[discuss] ICANN policy and "Internet Governance"

Suzanne Woolf suzworldwide at gmail.com
Sat Jan 4 00:16:14 UTC 2014


On Jan 3, 2014, at 5:32 PM, Milton L Mueller <mueller at syr.edu> wrote:

> 
> -----Original Message-----
>> The part of Brian's paper that I strongly agreed with is that the term for many 
>> appears to be a catch-all for "anything related to the Internet about which I 
>> feel strongly Something Should Be Done".  I understood him to be arguing that 
>> it's not an actionable category, and I agree with him.  
> 
> It's true that "Internet governance" becomes indistinguishable from "Internet policy" for many people, if one is not careful and allows it to happen.

Alas, I think it's too late to speak of this hypothetically. Like the conflation of "the internet" with "the web," for example, it's a horse that's left its barn long since. 

> For those of us more familiar with policy debates, however, 'public policy' typically means _national_ policy. We also tend to qualify the term "Internet governance" with the modifier "global Internet governance" although admittedly often that is implicit.  

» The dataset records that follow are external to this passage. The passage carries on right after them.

Simulation summary

At the rev-vdW-DF2 level, GaAl2N2As in I-4m2 shows a mean atomic volume of 14.6 Å^3/atom.
According to PET-OMAD-S (machine-learned potential), NaAgCl2 in Amm2 has a mean atomic volume of 22.0 Å^3/atom.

Calculated properties

r2SCAN with HSE06 band edges run on BaSbO2Cl (Cmcm), V_Sb, at the chemical potential limit most favorable to the defect (remark: further charges may be stable) finished: E_f(q = -2, EF = E_VBM) = 7.15 eV, E_f(q = -3, EF = E_VBM) = 9.54 eV
r2SCAN with HSE06 band edges run on 15R-zinc sulphide (R3m), Cl_S, Wyckoff position 3a at (0, 0, 0.58), chemical potentials most favourable to the defect finished: E_f(q = +1, EF = E_VBM) = -1.39 eV, E_f(q = -1, EF = E_VBM) = 5.16 eV
r2SCAN+rVV10 with HSE06 band edges run on SiSeS (Cmmm), F_Se, at the chemical potential limit most favorable to the defect finished: E_f(q = +1, EF = E_VBM) = 0.50 eV, E_f(q = 0, EF = E_VBM) = 1.65 eV, E_f(q = -1, EF = E_VBM) = 3.80 eV
r2SCAN with HSE06 band edges run on double perovskite Sr2InNbO6 (P2_1/c), Sn_In, at the chemical potential limit most favorable to the defect finished: E_f(q = +1, EF = E_VBM) = -3.46 eV, E_f(q = 0, EF = E_VBM) = 1.01 eV, E_f(q = -1, EF = E_VBM) = 5.74 eV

[r²SCAN+rVV10] wurtzite-type AlN with scandium substituted on 27.1% of the cation sites, stress-free, one quasi-random Al35Sc13N48 cell, single domain: piezoelectric strain constant d33 = 15.6 pm/V, piezoelectric strain constant d31 = -5.8 pm/V, piezoelectric strain constant d15 = -2.5 pm/V, substrate-clamped piezoelectric response d33,f along c = 9.29 pm/V
[GGA-PBEsol] (Zn, Ta)-codoped w-AlN with Zn on 16.7% and Ta on 8.33% of cation sites, stress-free, one quasi-random Al36Zn8Ta4N48 cell, single domain (remark: the same calculation in r2SCAN+rVV10 missed its lab check): piezoelectric strain constant d33 = 7.7 pm/V, piezoelectric strain constant d31 = -3.0 pm/V, piezoelectric strain constant d15 = -3.2 pm/V, substrate-clamped piezoelectric response d33,f along c = 5.44 pm/V
[r²SCAN] (Mg, Ge)-codoped w-AlN with Mg on 12.5% and Ge on 12.5% of cation sites, stress-free, one quasi-random Al36Mg6Ge6N48 cell, single domain (remark: the same calculation in r2SCAN+rVV10 missed its lab check): piezoelectric strain constant d33 = 5.1 pm/V, piezoelectric strain constant d31 = -2.1 pm/V, piezoelectric strain constant d15 = -2.8 pm/V, substrate-clamped piezoelectric response d33,f along c = 3.90 pm/V
[r²SCAN+rVV10] ZrO2:Y (Pca2₁, Y on 12.5% of cation sites, 3.12% of O sites vacant for charge balance), dopants filling adjacent (010) cation planes in turn, stress-free, Zr28Y4O62 cell, single domain, axis 1 the long one and 3 along the polarization as counted from fluorite (remark: not checked against measurements; the polar phase is strongly distorted; functionals disagree widely): piezoelectric strain constant d33 = -0.1 pm/V, substrate-clamped piezoelectric response d33,f along c = -0.85 pm/V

Thank you, this is exactly the sort of distinction that's helpful to have explained to a non-specialist.

> 
> You said:
> 
>> Neither of these two, of course, need any new "governance" forum at all.  We have at least one, and >frequently more than one.
> ...
>> For peering issues are by definition voluntary and physically located, so I don't get why we 
>> need any decision-making body for that.  Why isn't that an issue of the relevant parties 
>> working together on their own?
> ...
>> Apart from a discussion forum to inform national lawmaking, what is needed here?  
>> If nothing, again, why isn't the IGF adequate?
> ...
>> what problem is some new body supposed to be solving that isn't already covered?
> 
> From these comments it is clear that you confuse or equate all discussions of global Internet governance with proposals for a new governance institution.

Well, I'm not Andrew and wouldn't presume to speak for him, but maybe I can help clarify: coming from much the same context as he has (modulo direct experience of ICANN since its founding, and those other "technical coordination" mechanisms for longer), I have the same sense that the discussion here has largely assumed something new is needed-- if not an "institution" specifically, perhaps a "forum" or "mechanism" beyond those already in existence for discussing and resolving issues within the scope of IG.

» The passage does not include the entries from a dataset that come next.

{"formula": "rubidium dibromoiodate", "sg": "R3̄m", "xc": "r2SCAN meta-GGA", "unit cell dimension a [Å]": 6.403, "c-axis length [Å]": 12.94, "density ρ [g cm⁻³]": 4.037, "average nearest-neighbor distance [Å]": 2.972, "average nearest-neighbor distance for bromine atoms [Å]": 2.716, "lab value": "RbIBr2 (phase not stated): density 3.84 g/cm³"}
{"formula": "Pd₄Nb", "sg": "I4/m", "case": "-1% biaxial strain in the (001) plane", "xc": "r2SCAN meta-GGA", "unit cell dimension a [Å]": 6.232, "c-axis length [Å]": 3.899, "density ρ [g cm⁻³]": 11.37, "average nearest-neighbor distance [Å]": 2.759, "minimum distance from Nb to its nearest neighbors [Å]": 2.762, "longest Nb–neighbour distance in the first coordination sphere [Å]": 2.790}
{"formula": "Pb2CdSnSe4", "sg": "P2/m", "xc": "r2SCAN meta-GGA", "unit cell dimension a [Å]": 7.350, "b-axis lattice constant [Å]": 4.250, "c-axis length [Å]": 7.394, "density ρ [g cm⁻³]": 7.331, "average nearest-neighbor distance [Å]": 2.959, "conventional unit-cell parameter β [deg]": 109.5}
{"formula": "MoTa₂Ti₂", "sg": "P1̄", "xc": "r2SCAN meta-GGA", "unit cell dimension a [Å]": 3.208, "b-axis lattice constant [Å]": 5.391, "c-axis length [Å]": 5.406, "density ρ [g cm⁻³]": 10.78, "average nearest-neighbor distance [Å]": 2.705, "average bond length from Mo to its 8 closest atoms [Å]": 2.708}
{"formula": "CdMg₂CaO₄", "sg": "Cmmm", "case": "+3% biaxial strain in the (001) plane", "xc": "r2SCAN meta-GGA", "unit cell dimension a [Å]": 6.577, "b-axis lattice constant [Å]": 9.347, "c-axis length [Å]": 3.165, "density ρ [g cm⁻³]": 4.526, "average nearest-neighbor distance [Å]": 2.281, "minimum distance from Mg to its nearest neighbors [Å]": 2.282}
{"formula": "InGa4P2As3", "sg": "I-4m2", "xc": "r2SCAN meta-GGA", "unit cell dimension a [Å]": 4.005, "c-axis length [Å]": 28.43, "density ρ [g cm⁻³]": 4.955, "average nearest-neighbor distance [Å]": 2.435}
{"formula": "BiSbSe₃", "sg": "Pmn2₁", "xc": "r2SCAN+D3(BJ)", "unit cell dimension a [Å]": 4.052, "b-axis lattice constant [Å]": 12.06, "c-axis length [Å]": 11.52, "density ρ [g cm⁻³]": 6.698, "average nearest-neighbor distance [Å]": 2.699}
{"formula": "Ag₃O", "sg": "P3̄1m", "xc": "r2SCAN meta-GGA", "unit cell dimension a [Å]": 5.324, "c-axis length [Å]": 4.969, "density ρ [g cm⁻³]": 9.247, "average nearest-neighbor distance [Å]": 2.302, "average bond length from Ag to its 2 closest atoms [Å]": 2.302, "lab value": "a = 5.318, c = 4.951 Å"}
{"formula": "TlCsO₂", "sg": "R3̄m", "case": "-1.5% biaxial strain in the (0001) plane", "xc": "r2SCAN meta-GGA", "unit cell dimension a [Å]": 3.498, "c-axis length [Å]": 20.30, "density ρ [g cm⁻³]": 8.551, "average nearest-neighbor distance [Å]": 2.499, "minimum distance from Tl to its nearest neighbors [Å]": 2.334, "longest Tl–neighbour distance in the first coordination sphere [Å]": 2.334, "lab value": "unstrained TlCsO2 (α-NaFeO2 type, R-3m): a = 3.39, c = 20.8 Å"}
{"formula": "Cd₃Hg₂S₄Se", "sg": "R3m", "case": "+1% biaxial strain in the (0001) plane", "xc": "r2SCAN meta-GGA", "unit cell dimension a [Å]": 4.251, "c-axis length [Å]": 50.99, "density ρ [g cm⁻³]": 5.905, "average nearest-neighbor distance [Å]": 2.573, "minimum distance from Hg to its nearest neighbors [Å]": 2.565, "longest Hg–neighbour distance in the first coordination sphere [Å]": 2.644}
{"formula": "In₅Sb₃Se₃", "sg": "Pmm2", "xc": "r2SCAN meta-GGA", "unit cell dimension a [Å]": 4.450, "b-axis lattice constant [Å]": 13.28, "c-axis length [Å]": 6.381, "density ρ [g cm⁻³]": 5.178, "average nearest-neighbor distance [Å]": 2.665}
{"formula": "wurtzite zinc monoselenide", "sg": "P6₃mc", "case": "+1% biaxial strain in the (11-20) plane", "xc": "r2SCAN meta-GGA", "unit cell dimension a [Å]": 4.021, "c-axis length [Å]": 6.639, "density ρ [g cm⁻³]": 5.204, "average nearest-neighbor distance [Å]": 2.459, "minimum distance from Se to its nearest neighbors [Å]": 2.459, "longest Se–neighbour distance in the first coordination sphere [Å]": 2.473, "lab value": "unstrained ZnSe (wurtzite, P63mc): a = 3.996 Å (298 K, metastable phase), density 5.28 g/cm³"}
{"formula": "WSTe", "sg": "R3m", "xc": "r2SCAN+D3(BJ)", "unit cell dimension a [Å]": 3.345, "c-axis length [Å]": 40.06, "density ρ [g cm⁻³]": 8.815, "average nearest-neighbor distance [Å]": 2.521, "minimum distance from Te to its nearest neighbors [Å]": 2.704, "longest Te–neighbour distance in the first coordination sphere [Å]": 2.706}
{"formula": "Cd₂Cu₄SiGeS₈", "sg": "Pm", "xc": "HSE06 hybrid DFT", "unit cell dimension a [Å]": 6.296, "b-axis lattice constant [Å]": 7.689, "c-axis length [Å]": 6.548, "density ρ [g cm⁻³]": 4.380, "average nearest-neighbor distance [Å]": 2.263, "conventional unit-cell parameter β [deg]": 90.08}
{"formula": "Cu₂NiRh", "sg": "Pmm2", "xc": "r2SCAN meta-GGA", "unit cell dimension a [Å]": 2.603, "b-axis lattice constant [Å]": 3.555, "c-axis length [Å]": 5.171, "density ρ [g cm⁻³]": 10.02, "average nearest-neighbor distance [Å]": 2.521, "average bond length from Rh to its 12 closest atoms [Å]": 2.577}
{"formula": "magnesium boronitride", "sg": "P6₃/mmc", "case": "-0.75% biaxial strain in the (0001) plane", "xc": "HSE06 hybrid DFT", "unit cell dimension a [Å]": 3.507, "c-axis length [Å]": 16.07, "density ρ [g cm⁻³]": 2.439, "average nearest-neighbor distance [Å]": 1.734, "minimum distance from N to its nearest neighbors [Å]": 1.336, "longest N–neighbour distance in the first coordination sphere [Å]": 2.042, "lab value": "Mg3BN3 (hexagonal, Mg3BN3(I), low-pressure phase, P63/mmc): density 2.4 g/cm³ (calculated from lattice parameters); unstrained Mg3BN3 (P63/mmc): a = 3.545, c = 16.035 Å (diffraction)"}
{"formula": "Ti2Ni", "sg": "I4/mmm", "case": "-1.2% biaxial strain in the (001) plane", "xc": "r2SCAN meta-GGA", "unit cell dimension a [Å]": 2.956, "c-axis length [Å]": 9.839, "density ρ [g cm⁻³]": 5.965, "average nearest-neighbor distance [Å]": 2.599, "minimum distance from Ti to its nearest neighbors [Å]": 2.599, "longest Ti–neighbour distance in the first coordination sphere [Å]": 3.376}
{"formula": "InAu₂Hf", "sg": "P4/mmm", "xc": "r2SCAN meta-GGA", "unit cell dimension a [Å]": 3.242, "c-axis length [Å]": 7.447, "density ρ [g cm⁻³]": 14.57, "average nearest-neighbor distance [Å]": 2.928}
{"formula": "monobromosilane", "sg": "Cmc2₁", "case": "at 4 GPa", "xc": "HSE06+D3", "unit cell dimension a [Å]": 6.513, "b-axis lattice constant [Å]": 5.228, "c-axis length [Å]": 8.075, "density ρ [g cm⁻³]": 2.682, "average nearest-neighbor distance [Å]": 1.619, "minimum distance from Br to its nearest neighbors [Å]": 2.239}
{"formula": "AlB3N4", "sg": "P-43m", "case": "-3% uniaxial strain along [111]", "xc": "r2SCAN meta-GGA", "unit cell dimension a [Å]": 3.797, "density ρ [g cm⁻³]": 3.504, "average nearest-neighbor distance [Å]": 1.602, "minimum distance from N to its nearest neighbors [Å]": 1.574, "longest N–neighbour distance in the first coordination sphere [Å]": 1.768, "average lateral strain [%]": 0.457}
{"formula": "2H-CuScO₂", "case": "at 2.5 GPa", "xc": "r2SCAN meta-GGA", "unit cell dimension a [Å]": 3.201, "c-axis length [Å]": 11.37, "density ρ [g cm⁻³]": 4.625, "average nearest-neighbor distance [Å]": 1.894, "minimum distance from Sc to its nearest neighbors [Å]": 2.111, "longest Sc–neighbour distance in the first coordination sphere [Å]": 2.111, "lab value": "CuScO2 (P63/mmc) at ambient pressure: a = 3.219, c = 11.404 Å (300 K, diffraction)"}
{"formula": "K₄H₂ClBr", "sg": "P2/m", "case": "+1.5% biaxial strain in the (001) plane", "xc": "HSE06 hybrid DFT", "unit cell dimension a [Å]": 7.621, "b-axis lattice constant [Å]": 4.397, "c-axis length [Å]": 7.501, "density ρ [g cm⁻³]": 1.922, "average nearest-neighbor distance [Å]": 3.028, "minimum distance from K to its nearest neighbors [Å]": 2.961}
{"formula": "half-Heusler NiTiGe", "xc": "GGA-PBEsol", "unit cell dimension a [Å]": 5.592, "density ρ [g cm⁻³]": 6.808, "average nearest-neighbor distance [Å]": 2.421, "average bond length from Ni to its 8 closest atoms [Å]": 2.421, "lab value": "NiTiGe (NiTiSi type, Pnma): density 7.11 g/cm³ (293 K, X-ray density, X-ray diffraction)"}
{"formula": "BiSbSTe2", "sg": "C2/m", "xc": "r2SCAN+D3(BJ)", "unit cell dimension a [Å]": 20.43, "b-axis lattice constant [Å]": 4.225, "c-axis length [Å]": 7.270, "density ρ [g cm⁻³]": 6.580, "average nearest-neighbor distance [Å]": 2.828, "conventional unit-cell parameter β [deg]": 96.05}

Otherwise, why 1net, or the Brazil conference, at all?

> This indicates to me that you may be unfamiliar with the ongoing IG debate, most of which is not about forming a new body but rather is about:
> 
> 	a) the role of national govts and existing intergovernmental bodies relative to existing private sector-based MS institutions (e.g., ITU vs. ICANN) 
> 	b) proposals for reforming or changing existing private sector-based MS institutions (e.g, 'globalizing' the IANA function; making ICANN more accountable, abolishing or strengthening GAC) 
> 	c) the substantive policies that are adopted or applied by various institutions (e.g., whether ICANN's TLD approvals should involve censorship of 'sensitive' strings, or whether international interconnection should involve a sender-pays method.)  

So, can you explain the sense that seems to be underlying discussions in this forum, discussion of the Brazil meeting, etc., that the existing mechanisms (formal institutions, informal policy fora, technical coordination methods, etc.) are not adequately addressing certain of those issues? It would be especially helpful if you could explain with a concrete example or two.  Are you arguing, for example, that the RIR policy mechanisms are inadequate to satisfy an identifiable requirement in some identifiable way for global allocation of IP address space in a multistakeholder framework, and that they could be improved upon by some new institution, forum, or mechanism?

From my experience of internet technical coordination and other activities sometimes spoken of as "internet governance," I'm willing to be persuaded such issues exist and that some new mechanism might be called for to handle them appropriately. (I wouldn't be here at 7pm on a Friday night if I weren't!) I'm also willing to be persuaded that most of the gaps in "internet governance" are largely gaps in communication among stakeholders and understanding of each other's perspectives, such that the principal work to be done is in communication and persuasion-- telling the governments that they don't need to exercise complete control to make things work, or civil society what's possible technically or what isn't, or the technologists about the policy implications of operational choices.

IOW: I'm fine with an argument that we need to find a way to produce different global internet governance outcomes than we're getting; I can evaluate that on the merits and I assume others can as well. I'm also fine with an argument that we need to find a way to produce better explanations and defenses of the outcomes we're getting.

However, I share Brian's and Andrew's (and other colleagues') puzzlement on the specifics. 

> 
>> I have been having a hard time understanding not just what we are 
>> talking about, but to what end.  
> 
> I hope the statements above help orient you. 

Thank you for attempting to educate those of us who are not policy specialists. I hope the question some of us are asking is more clear now as well.